How do I write a function to permanently change a passed string

Question

If i have char* str; how do I write a function that accepts str and can make changes to str so that, the changes persist after the function returns?

what I have is:

char *str = (char *) malloc(10);
sprintf(str, "%s", "123456789");
//str points to 1
move_ptr(&str);
//str points to 2

void move_ptr(char** str)
{
    *str++;
}

is there a better way to do that?

Answer 1

Just access the data through the pointer, in the function:

#include <ctype.h>
#include <stdio.h>
#include <stdlib.h>

void change_string(char *str)
{
  size_t i;

  /* As an example, make it all upper case. */
  for(i = 0; str[i]; ++i)
    str[i] = toupper(str[i]);
}

int main(void)
{
  char buffer[32];
  char *str = buffer;

  strcpy(str, "test string");
  change_string(str);
  printf("it's now %s\n", str);

  return EXIT_SUCCESS;
}

Come to think of it, you'll notice that the standard strcpy() function is exactly of the category you describe. It's a very common operation in C.

UPDATED: The question has been significantly rewritten, now it seems to be more about changing the pointer itself, rather than the data. Perhaps this was the meaning all along, but I didn't understand.

The solution in the question is fine, but personally I find it more convenient to work with return values, if possible:

char * change_pointer(char *str)
{
  return str + 1;
}

int main(void)
{
  char *str = "test string";

  printf("now '%s'\n", str);
  str = change_pointer(str);
  printf("now '%s'\n", str);
  return EXIT_SUCCESS;
}

The pointer(s) could of course also be const-declared, and should be if no changes to the buffered text are needed.

Answer 2

Your example may be over simplified, but just in case... Be careful of doing things like this because you're going to leak memory. After your function call, you no longer have a pointer to (part of) the original memory you allocated.

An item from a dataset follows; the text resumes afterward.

{"compound": "Mg7Pd2Zn2", "space_group": "C2/m", "method": "r2SCAN", "D(E_F) [per eV per atom]": 0.28}
{"compound": "Y2ScCu3", "space_group": "P4/mmm", "method": "r2SCAN", "D(E_F) [per eV per atom]": 0.57}
{"compound": "La5Se5S", "space_group": "C2/m", "method": "r2SCAN+rVV10", "D(E_F) [per eV per atom]": 0.38}
{"compound": "fcc PuH2", "method": "r2SCAN", "D(E_F) [per eV per atom]": 0.016}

As mentioned by unwind, returning the new pointer may be a better choice. While it achieves the same goal, it makes it more obvious that you need to keep the original pointer around for the purposes of releasing the memory. The counter argument being that it gives the impression that you can free the original pointer once you have the return value, which you can't do because they both point at (different locations) in the same memory block.